Discounted Hotpot Centre, a one-person comedy cooking show, is about a sales lady struggling to sell her authentic Hong Kong hotpot package, although none of the ingredients are actually from Hong Kong.
“Through the voice of our sales lady, we offer a space for this collective experience of being in exile and adapting in a new society,” reads the show’s program notes.
“I always joked about wanting to write a show about hotpot because I am such a hotpot lover,” said Anthony Lee, writer and director of the show and film graduate from Simon Fraser University.
As someone who grew up in Hong Kong and moved to Canada in 2016, Lee experienced a culture shock in his new country and always had a question about his identity as a recent immigrant to Canada.
Coming to Canada after high school, Lee felt that his experience was very different from those who were born here.
“I have always been so connected to my heritage,” said Lee.
"I had the privilege to not struggle with the lunchbox incidents, for example, where you bring your own lunch and it’s different from all these other white kids’ lunch."
So he decided to write a play that comes from a first-generation immigrant’s perspective “that’s very different from someone who’s grown up in Vancouver."
However, in the creation process, more questions were raised than answered and his own perception was challenged.
Lee and his team, who are also from Hong Kong, were determined to avoid writing anything in their show that had “the stereotypical image of what foreigners think of Hong Kong,” such as the wet markets, Temple Street, tiny houses, and people living in crowds.
“And then we wrote something that has all of these things, just naturally,” he laughed, adding that he then questioned what made his experience unique compared to what's in the stereotypical images of Hong Kong.
He said he then realized that as immigrants come and go at different points in history and at different stages in their lives, maybe there isn't really a point to holding onto the things that make people feel authentic, he added.
“So what makes our show authentic if the goal is to create something that is authentic?
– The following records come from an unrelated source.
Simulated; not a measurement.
{"formula": "Ti2FeRh9", "space_group": "P4/mmm", "property": "relaxed structure and formation energy", "method": {"name": "r²SCAN", "program": "dft", "known_error": "On magnetic metals in our tests, it missed measured formation enthalpies by 0.08 eV per atom and volumes by 2% on average. Its competing phases and elements may have used any of our builds. Put on one zero, their energies agreed within 0.13 meV per atom in nine of ten, but about one magnetic run in fifty ended in another state."}, "notes": ["A learned potential took the relaxation's first steps, and DFT finished it. No distortion of lower symmetry was looked for, except any that an order of spins or orbitals brings, so the crystal may be unstable against one.", "The hull is built from a list of measured and predicted phases of these elements, in the same method. Most of those were relaxed by a learned potential and then loosely by DFT, which in a few left the potential's cell as it was.", "In our tests the cohesive energies of 22 transition metals missed by 0.4 eV per atom on average, and a compound carries its elements' errors in proportion.", "The states at the Fermi level are averaged over about 0.1 eV.", "A label such as Rh1 counts that element's sites, in the structure's order.", "The formation energy is relative to ω-Ti (lower in r²SCAN than its usual form), ferromagnetic bcc Fe and fcc Rh.", "Our list of phases has no other structure of this formula, so none was compared.", "r²SCAN puts the magnetic metals Cr, Fe and Co too low in energy beside many of their compounds, so one that has been made can seem unstable, most of all where that element is among its competing phases. In our tests, the formation energies of CoSb, Co₂P, Zr₂Co, HfCo₂, FeGe, FeSi and Cr₃Si lay about 0.1 to 0.2 eV per atom above measured ones, but those of Pt's alloys with Cr or Fe (CrPt₃, FePt, FePt₃ and Fe₃Pt) lay about as far below.", "r²SCAN can give a metal moments that are too large, or that the real one lacks, and can choose the wrong order."], "values": {"formation_energy_eV_per_atom": -0.485, "energy_above_hull_meV_per_atom": 7, "cohesive_energy_eV_per_atom": 5.74, "band_gap_eV": 0.0, "states_at_fermi_level_per_eV_per_atom": 0.74, "unenhanced_sommerfeld_coefficient_mJ_per_K2_per_mol_of_atoms": 1.74, "density_g_per_cm3": 10.82, "volume_Å3_per_atom": 13.78, "magnetic_order": "ferromagnetic", "kind_of_order_is_decided_in_this_method": true, "net_moment_μB_per_formula_unit": 3.3, "dimensions_of_bonding": 3, "is_polar": false, "nearest_neighbours_Å": {"Fe–Rh": 2.67, "Rh–Rh": 2.67, "Ti–Rh": 2.69}, "neighbours": {"Ti": "12 Rh (4 at 2.69 and 8 at 2.70 Å) [cuboctahedron]", "Fe": "12 Rh (8 at 2.67 and 4 at 2.69 Å) [cuboctahedron]", "Rh1": "8 Rh at 2.67 Å and 4 Fe at 2.69 Å [cuboctahedron]", "Rh2": "8 Rh (4 at 2.69 and 4 at 2.70 Å) and 4 Ti at 2.70 Å [cuboctahedron]", "Rh3": "4 Ti at 2.69 Å and 8 Rh at 2.70 Å [cuboctahedron]", "Rh4": "2 Fe at 2.67 Å, 8 Rh (2 at 2.67, 4 at 2.69 and 2 at 2.70 Å) and 2 Ti at 2.70 Å [cuboctahedron]"}, "shortest_distances_of_other_pairs_Å": {"Ti–Fe": 3.8, "Ti–Ti": 3.8, "Fe–Fe": 3.8}, "lowest_mixture_of_other_formulas": [{"formula": "TiRh3", "space_group": "Pm-3m", "share_of_atoms": 0.5, "formation_energy_eV_per_atom": -0.671, "structure_is_from": "the Materials Project"}, {"formula": "TiRh7", "space_group": "Fm-3m", "share_of_atoms": 0.333, "formation_energy_eV_per_atom": -0.354, "structure_is_from": "Alexandria"}, {"formula": "FeRh", "space_group": "Pm-3m", "share_of_atoms": 0.167, "formation_energy_eV_per_atom": -0.235, "structure_is_from": "the Materials Project"}], "energy_above_that_mixture_meV_per_atom": 7}, "structure": {"cell": {"a": 3.805, "c": 11.422}, "sites": [["Ti", "2g", 0, 0, 0.3323], ["Fe", "1a", 0, 0, 0], ["Rh", "1c", 0.5, 0.5, 0], ["Rh", "2e", 0, 0.5, 0.5], ["Rh", "2h", 0.5, 0.5, 0.3323], ["Rh", "4i", 0, 0.5, 0.1642]], "relaxed_in": "r²SCAN", "before_relaxation": {"source": "a calculated one from the Alexandria database", "space_group": "P4/mmm", "cell": {"a": 3.836, "c": 11.516}, "sites": [["Ti", "2g", 0, 0, 0.3326], ["Fe", "1a", 0, 0, 0], ["Rh", "1c", 0.5, 0.5, 0], ["Rh", "2e", 0, 0.5, 0.5], ["Rh", "2h", 0.5, 0.5, 0.3321], ["Rh", "4i", 0, 0.5, 0.1638]]}}, "notes_on_the_results": {"notes": ["The relaxed crystal is itself among the listed phases, one from Alexandria."]}, "run_times": {"relaxation_and_ground_state": ["The learned potential PET-OMat, first guess at the structure, which DFT may not use (12 atoms): 11 s on 4 vCPUs (AMD EPYC).", "r²SCAN single point, 3 runs (12 atoms): from 15 s (50 k-points, spin-polarised) to 19 s (256 k-points, spin-polarised, light settings) on 4 vCPUs (AMD EPYC), summing to 49 s.", "r²SCAN single point, 9 runs (spin-polarised): from 11 s (12 atoms, 486 k-points) to 54 s (48 atoms, 64 k-points, light settings) on 16 vCPUs (AMD EPYC), summing to 3.3 min.", "r²SCAN relaxation (12 atoms, 256 k-points, spin-polarised, 5 steps): 9 s on 16 vCPUs (AMD EPYC).", "r²SCAN single point with band energies (12 atoms, 648 k-points, bands at 126 k-points, spin-polarised): 31 s on 16 vCPUs (AMD EPYC).", "Together these used 68 vCPU-minutes."]}}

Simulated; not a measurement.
{"formula": "CuHg2AlS4", "space_group": "I-4", "property": "point defect", "of": {"defect": "Cu vacancy"}, "method": {"name": "DD-RSH-CAM supercell at one k-point, with the atoms held where r²SCAN left them after a search in PBEsol, and corrected for its size", "program": "VASP 6.6.1, with our DFT code for the band gap and the permittivities, and pydefect 0.10.1 for the correction"}, "notes": ["Those differ slightly, which adds to the error of any difference between the runs, and can by itself fail a check.", "The remaining notes are on the crystal's structure and ground state.", "r²SCAN puts Cu's and Ag's filled d levels too high, so such a compound's gap is typically 0.6 to 1.1 eV too narrow, and can close."], "caution": "Some of these results are doubtful; see the notes after them.", "values": {"host_band_gap_eV": 1.78, "stable_charges": [0, -1], "transition_levels": [{"charges": "0/-1", "above_valence_band_eV": 0.98, "below_conduction_band_eV": 0.79}]}, "structure": {"cell": {"a": 5.648, "c": 10.938}, "sites": [["Cu", "2a", 0, 0, 0], ["Hg", "2b", 0, 0, 0.5], ["Hg", "2c", 0, 0.5, 0.25], ["Al", "2d", 0, 0.5, 0.75], ["S", "8g", 0.2057, 0.2531, 0.8745]], "relaxed_in": "r²SCAN", "starting_structure": "a calculated one from the Alexandria database"}, "ground_state": {"method": "r²SCAN", "program": "our DFT code", "energy_above_hull_meV_per_atom": 16, "magnetic_order": "none"}, "notes_on_the_results": {"notes": ["Charges from +1 to −1 were calculated, in a supercell of 48 atoms whose images lie 10.5 Å apart. There, at one mean-value k-point, away from Γ, VASP relaxed seven defect structures with PBEsol, and then, with r²SCAN, the best at each charge that the defect held. A relaxation stops, often at its first step in the second functional, once it is predicted to gain under 4 meV more in the first or 8 meV in the second, and that gain is counted. One that runs out of steps may have up to 50 meV left. The size correction (after Kumagai and Oba) uses a static permittivity of 14.1 to 19.0 by axis, from our DFT code's perturbation theory with r²SCAN. That functional gives this crystal a direct gap of only 0.50 eV, so the permittivity is a rough one, from a coarse k-mesh that avoids the points of high symmetry.", "VASP then ran DD-RSH-CAM on three of the defect's structures and on the perfect cell, with the atoms held. Those are the states that were stable in r²SCAN or might become so, and the hybrid hasn't tested any other charge. The valence-band top is the perfect cell's highest level, moved by r²SCAN's step from its k-point to the true top, and the gap of 1.8 eV is DD-RSH-CAM's by our DFT code. These values leave out spin–orbit coupling, which narrows the ground state's gap by 0.03 eV. DD-RSH-CAM's share of exact exchange falls from 100% at short range to 12% at long range, which is the inverse of the crystal's electronic permittivity, and is half way between at 0.4 Å. In our tests DD-RSH-CAM gives Cu₂O its measured gap, but makes those of CuCl, CuBr and CuI 0.5 to 0.8 eV too wide.", "As the Fermi level rises through the gap, the defect's charge goes from 0 to −1. (0/−1) lies 0.98 eV above the valence-band top and 0.79 eV below the conduction-band bottom. No positive state was found to be stable in the gap (though the crossing (+1/0) lies only 0.37 eV inside the valence band).", "Counting from the valence-band top, the study from r²SCAN's energies, in HSE06's gap of 1.3 eV, has (0/−1) shallow, about 0.049 eV from the valence-band top by a hydrogen-like model.", "At a charge of −1, its 4 nearest S (at first 2.30 Å away) move about 0.05 Å inwards. At a charge of 0, with one unpaired electron and 91% of the atoms' spin on one Cu, its 4 nearest S (at first 2.30 Å away) move about 0.05 Å inwards.", "At a charge of +1, DD-RSH-CAM leaves a force of 0.8 eV/Å, net of any in the perfect cell, on an atom of a localised state that misses being stable by 0.37 eV, so that state might gain up to some tenths of an eV by relaxing."], "on_the_method": {"known_error": "This sort of defect wasn't checked systematically, but donors' levels deeper than 0.1 eV were 0.4 eV from measured ones on average, and anion vacancies' 0.2 eV."}}, "run_times": {"this_property": ["Our DFT code, r²SCAN DFPT permittivity and Born charges with their ground state (8 atoms, 245 k-points, further k-points of its own for the field's response): 47 s on 16 vCPUs (AMD EPYC).", "Our DFT code, RPA@r²SCAN dielectric matrix at one q-point with its ground state (8 atoms, 4 k-points, 728 empty bands, 150 eV screening cutoff): 7 s on 16 vCPUs (AMD EPYC).", "Our DFT code, DD-RSH-CAM single point (8 atoms, 5×5×5 k-mesh): 55 s on 16 vCPUs (AMD EPYC).", "Our DFT code, DD-RSH-CAM's screened stand-in single point with band energies (8 atoms, 5×5×5 k-mesh, bands at 1 k-point): 63 s on 16 vCPUs (Intel Xeon).", "Our DFT code, r²SCAN single point (8 atoms, 4×4×4 k-mesh): 11 s on 4 vCPUs (Intel Xeon Platinum 8259CL).", "Our DFT code, HSE06 single point with band energies (8 atoms, 5×5×5 k-mesh, bands at 1 k-point): 36 s on 16 vCPUs (AMD EPYC).", "Our DFT code, r²SCAN single point with band energies (8 atoms, 5×5×5 k-mesh, bands at 4 k-points): 7 s on 4 vCPUs (Intel Xeon).", "Our DFT code, r²SCAN DFPT permittivity and Born charges with their ground state (8 atoms, 4×4×4 k-mesh): 10 min on 4 vCPUs (Intel Xeon Platinum 8259CL).", "Our DFT code, r²SCAN DFPT Γ-point phonons with their ground state (8 atoms, 4×4×4 k-mesh): 30 min on 4 vCPUs (Intel Xeon Platinum 8259CL).", "pydefect, finite-size charge corrections, 8 runs: 2 to 6 s each on 4 vCPUs, summing to 27 s.", "Its runs, timed or not, include those on the perfect crystal, and the semilocal search for the defect's structures."]}}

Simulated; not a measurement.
{"material": "amorphous P₁₅Ge₅Te₄₇S₃₃", "nominal_atomic_percent": {"Ge": 5.0, "P": 15.0, "S": 33.0, "Te": 47.0}, "how_its_cells_were_made": "A learned potential (a NEP) cooled 6 melts of about 100 atoms (starting temperature 1200 K) at 0.7 K/ps, under 0.3 GPa, and another, PET-MAD, annealed them. VASP, in r²SCAN+rVV10 without spin, then relaxed each glass's atoms and volume at 0 K. The melts were cooled under a load, which was chosen to bring six trial glasses near their measured densities. So fast a quench leaves more disorder than a real glass has, and the composition may really crystallise or unmix.", "caution": "Some of these results are doubtful; see the notes after them.", "cell": "Number 1 of 6. One cell's values scatter about the glass's.", "atoms_in_the_cell": {"Ge": 5, "P": 14, "S": 32, "Te": 46}, "structure": {"method": "A learned potential's quench, last relaxed in r²SCAN+rVV10 by our DFT code.", "cubic_cell_side_angstrom": 14.375, "positions_angstrom": {"Ge": [[9.99, 8.45, 1.07], [9.39, 11.35, 3.04], [8.55, 0.07, 4.57], [10.99, 13.44, 10.76], [11.49, 13.01, 5.47]], "P": [[10.13, 3.6, 11.47], [11.71, 3.56, 8.32], [8.68, 13.63, 10.26], [12.17, 6.41, 9.57], [9.69, 8.27, 4.54], [9.53, 10.34, 10.61], [10.07, 1.7, 12.8], [10.08, 6.76, 12.34], [6.43, 14.27, 7.11], [8.16, 0.71, 11.94], [8.12, 6.74, 13.43], [13.46, 12.45, 8.56], [10.0, 8.5, 7.85], [11.15, 2.23, 5.5]], "S": [[7.25, 8.47, 12.99], [9.44, 13.34, 6.29], [8.11, 11.79, 11.2], [6.56, 0.86, 5.21], [7.31, 5.01, 13.0], [9.26, 10.57, 0.93], [11.37, 11.27, 11.19], [5.6, 12.42, 6.37], [8.31, 9.87, 4.36], [8.64, 6.7, 1.14], [10.21, 2.28, 7.42], [11.01, 4.89, 12.93], [8.19, 13.21, 2.75], [13.87, 6.11, 8.34], [11.5, 11.86, 3.55], [12.18, 3.85, 5.2], [9.69, 1.98, 4.03], [12.28, 14.13, 9.03], [11.61, 0.27, 12.57], [10.0, 2.12, 0.33], [7.43, 14.15, 13.52], [12.52, 0.62, 5.16], [12.67, 11.62, 6.78], [11.17, 8.13, 13.51], [11.08, 8.89, 6.02], [11.16, 8.36, 3.02], [11.78, 2.83, 10.35], [9.41, 10.53, 8.45], [8.8, 6.58, 4.78], [11.67, 8.47, 9.16], [10.61, 5.41, 8.46], [7.19, 2.2, 11.05]], "Te": [[14.37, 5.28, 12.43], [2.71, 5.61, 1.83], [4.57, 10.32, 4.1], [5.1, 9.25, 1.57], [1.49, 1.34, 11.61], [2.64, 6.42, 4.7], [14.33, 0.13, 1.35], [4.22, 11.73, 12.43], [13.87, 6.4, 1.69], [2.71, 5.14, 13.13], [2.76, 2.53, 3.44], [6.76, 7.97, 9.64], [6.64, 3.93, 3.17], [5.95, 8.05, 6.98], [2.88, 0.11, 4.75], [14.35, 9.69, 12.61], [0.51, 12.41, 11.77], [4.74, 13.83, 10.23], [3.83, 5.06, 8.17], [5.43, 5.6, 10.39], [1.99, 10.57, 5.16], [4.29, 13.28, 2.44], [2.91, 10.88, 9.14], [6.93, 2.08, 1.15], [5.87, 11.64, 0.23], [3.63, 7.62, 12.23], [5.6, 10.98, 8.34], [14.34, 7.21, 4.28], [0.55, 12.89, 3.57], [14.32, 2.88, 14.14], [4.51, 1.24, 7.9], [2.18, 9.12, 14.21], [5.95, 5.35, 6.41], [0.19, 1.78, 7.45], [1.74, 8.89, 7.62], [5.47, 5.97, 1.81], [12.86, 10.72, 0.41], [1.26, 13.68, 7.98], [12.72, 3.93, 1.79], [4.28, 1.74, 11.69], [1.11, 7.09, 9.97], [1.93, 13.13, 14.04], [0.97, 3.24, 9.7], [4.24, 1.27, 0.98], [0.14, 10.18, 2.5], [1.69, 3.93, 5.78]]}}, "density": {"method": "The volume that VASP's r²SCAN+rVV10 gave after the learned potential's quench.", "known_error": "It was about 4% under the measured density in 32 chalcogenide glasses and films.", "g_per_cm3": 4.3}, "thermal_conductivity": {"method": "Calculated by the harmonic theory of Allen and Feldman, in r²SCAN+rVV10 without spin, by our plane-wave PAW DFT code. That relaxed the cell's atoms again at its volume, to 0.003 eV/Å, and found its force constants by perturbation theory, at 300 eV and Γ. They were interpolated to 4×4×4 wavevectors. The long-ranged forces of the Born charges are left out in this cell, where the filled and empty levels at that k-point, which may be a defect's, lie within 0.5 eV, and the levels there are smeared by 0.05 eV. A mode's diffusivity sums its couplings to the others by the heat flux, and we gave that sum's delta function a Gaussian's standard deviation of 0.43 meV, which is four spacings of the lower half of the modes. The modes have Bose–Einstein statistics, and the structure is frozen at every temperature. Anharmonicity, the long free paths of sound waves, any electrons' heat and a film's interfaces are left out.", "known_error": "It usually reads low, and it failed its check on changes. For about 35 chalcogenide glasses and films at room temperature, it gave a median of about 0.75 of the measured value, and 0.6 to 1.15 for eight in ten. Most bulk selenides read about 0.7, as did Ge₂Sb₂Te₅, the best-measured film, while one laboratory's films and two Te-rich glasses mostly read high. It followed the changes among bulk Ge–Ga–Se glasses, but among like tellurides it did worse than assuming none. Other temperatures are unchecked, and many such glasses soften or crystallise below 600 K.", "at_300_k_w_per_m_k": 0.157, "along_x_y_and_z_at_300_k_w_per_m_k": [0.112, 0.189, 0.169], "by_temperature_w_per_m_k": {"100 K": 0.14, "150 K": 0.149, "200 K": 0.153, "250 K": 0.155, "300 K": 0.157, "400 K": 0.158, "500 K": 0.159, "600 K": 0.159}}, "notes_on_the_results": {"caution": ["Some or all of this glass's cells have partly unmixed, into domains about as wide as a cell. So the values can depend on the cell's size, and needn't be a uniform glass's. "]}, "run_times": ["r²SCAN+rVV10 relaxation, perturbation theory and Allen–Feldman sums in our DFT code (97 atoms): 633 s on 16 vCPUs (AMD EPYC)."]}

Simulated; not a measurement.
{"formula": "CdIn4As4Se", "space_group": "R3m", "property": "relaxed structure and formation energy", "method": {"name": "r²SCAN+rVV10", "program": "dft", "known_error": "On compounds with a large volume per atom in our tests, it missed measured formation enthalpies by 0.06 eV per atom and volumes by 1.7% on average. Its competing phases and elements may have used one too. Put on one zero, their energies agreed within 0.13 meV per atom in nine of ten, but about one magnetic run in fifty ended in another state."}, "notes": ["A learned potential took the relaxation's first steps, and DFT finished it. No distortion of lower symmetry was looked for, except any that an order of spins or orbitals brings, so the crystal may be unstable against one.", "The hull is built from a list of measured and predicted phases of these elements, in the same method. Most of those were relaxed by a learned potential and then loosely by DFT, which in a few left the potential's cell as it was.", "A label such as In1 counts that element's sites, in the structure's order.", "The formation energy is relative to hcp Cd, fcc In, grey As and trigonal Se.", "Our list of phases has no other structure of this formula, so none was compared."], "caution": "Some of these results are doubtful; see the notes after them.", "values": {"formation_energy_eV_per_atom": -0.425, "energy_above_hull_meV_per_atom": 8, "cohesive_energy_eV_per_atom": 3.11, "band_gap_eV": 0.14, "gap_is_direct": true, "least_direct_gap_eV": 0.14, "density_g_per_cm3": 5.6, "volume_Å3_per_atom": 28.2, "magnetic_order": "none", "dimensions_of_bonding": 3, "is_polar": true, "nearest_neighbours_Å": {"Cd–As": 2.59, "In–As": 2.62, "In–Se": 2.62}, "neighbours": {"Cd": "1 As at 2.59 Å and 3 Se at 2.68 Å [CdAsSe₃ tetrahedron]", "In1, In2 and In4": "4 As at 2.63 to 2.65 Å [InAs₄ tetrahedron]", "In3": "1 Se at 2.62 Å and 3 As at 2.62 Å [InSeAs₃ tetrahedron]", "As1": "1 Cd at 2.59 Å and 3 In at 2.63 Å", "As2, As3 and As4": "4 In at 2.62 to 2.65 Å", "Se": "1 In at 2.62 Å and 3 Cd at 2.68 Å"}, "lowest_mixture_of_other_formulas": [{"formula": "InAs", "space_group": "F-43m", "share_of_atoms": 0.8, "formation_energy_eV_per_atom": -0.36, "structure_is_from": "the Materials Project"}, {"formula": "CdSe", "space_group": "P6_3mc", "share_of_atoms": 0.2, "formation_energy_eV_per_atom": -0.726, "structure_is_from": "the Materials Project"}], "energy_above_that_mixture_meV_per_atom": 8}, "structure": {"cell": {"a": 4.299, "c": 52.852}, "sites": [["Cd", "3a", 0, 0, 0], ["In", "3a", 0, 0, 0.1983], ["In", "3a", 0, 0, 0.3986], ["In", "3a", 0, 0, 0.5978], ["In", "3a", 0, 0, 0.7984], ["As", "3a", 0, 0, 0.049], ["As", "3a", 0, 0, 0.2484], ["As", "3a", 0, 0, 0.4488], ["As", "3a", 0, 0, 0.8486], ["Se", "3a", 0, 0, 0.6474]], "relaxed_in": "r²SCAN+rVV10", "before_relaxation": {"source": "a calculated one, made by putting other elements into a structure from the Materials Project or the Crystallography Open Database and relaxing it with the learned potential PET-OMat", "space_group": "R3m", "cell": {"a": 4.385, "c": 53.588}, "sites": [["Cd", "3a", 0, 0, 0], ["In", "3a", 0, 0, 0.1984], ["In", "3a", 0, 0, 0.3988], ["In", "3a", 0, 0, 0.598], ["In", "3a", 0, 0, 0.7986], ["As", "3a", 0, 0, 0.0492], ["As", "3a", 0, 0, 0.2487], ["As", "3a", 0, 0, 0.4491], ["As", "3a", 0, 0, 0.8489], ["Se", "3a", 0, 0, 0.6477]]}}, "notes_on_the_results": {"notes": ["With a gap as narrow as this crystal's, r²SCAN+rVV10 can put the wrong valley lowest, as it does in Ge.", "Through its 1 As and 3 Se, Cd shares corners with 6 Cd (Cd–Se–Cd 106°) and 6 In. Through their 4 As, In1 and In4 each share corners with 12 In (In–As–In 109 to 110°). Through its 4 As, In2 shares corners with 3 Cd and 9 In (In–As–In 109 to 110°). Through its 3 As and 1 Se, In3 shares corners with 3 Cd and 9 In (In–As–In 109 to 110°).", "No moments survive from a start with parallel spins.", "The band gap is direct, at Γ.", "In r²SCAN+rVV10, a gap as narrow as this crystal's is often half the real one, or less."]}, "run_times": {"relaxation_and_ground_state": ["r²SCAN+rVV10 single point (10 atoms, 49 k-points, spin-polarised): 6 s on 16 vCPUs (AMD EPYC).", "r²SCAN+rVV10 single point, 4 runs (10 atoms): from 5 s (49 k-points, light settings) to 29 s (200 k-points) on 4 vCPUs, summing to 70 s.", "r²SCAN+rVV10 relaxation (10 atoms, 169 k-points, 5 steps): 75 s on 4 vCPUs (Intel Xeon Platinum 8175M).", "r²SCAN+rVV10 single point with band energies, 3 runs (10 atoms, 100 k-points): from 11 s (bands at 3 k-points) to 33 s (bands at 55 k-points) on 4 vCPUs, summing to 64 s.", "Together these used 16 vCPU-minutes."]}}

We realized that it's really hard to tell, and it all just muddled up together,” said Lee.
“That’s the heart of the show – what is the definition of authenticity?”
Lee hopes the audience will explore the question with him during the show.
He doesn’t want to reveal too much about the form of the show, but he said there will be real hotpot audiences can taste.
Discounted Hotpot Centre debuted at last year’s Vancouver Fringe Festival and will run this weekend at Richmond Library and Cultural Centre from Friday to Sunday.
It will also be shown at the rEvolver Festival in Vancouver, a festival that aims to present adventurous and high energy works, in late May and Early June.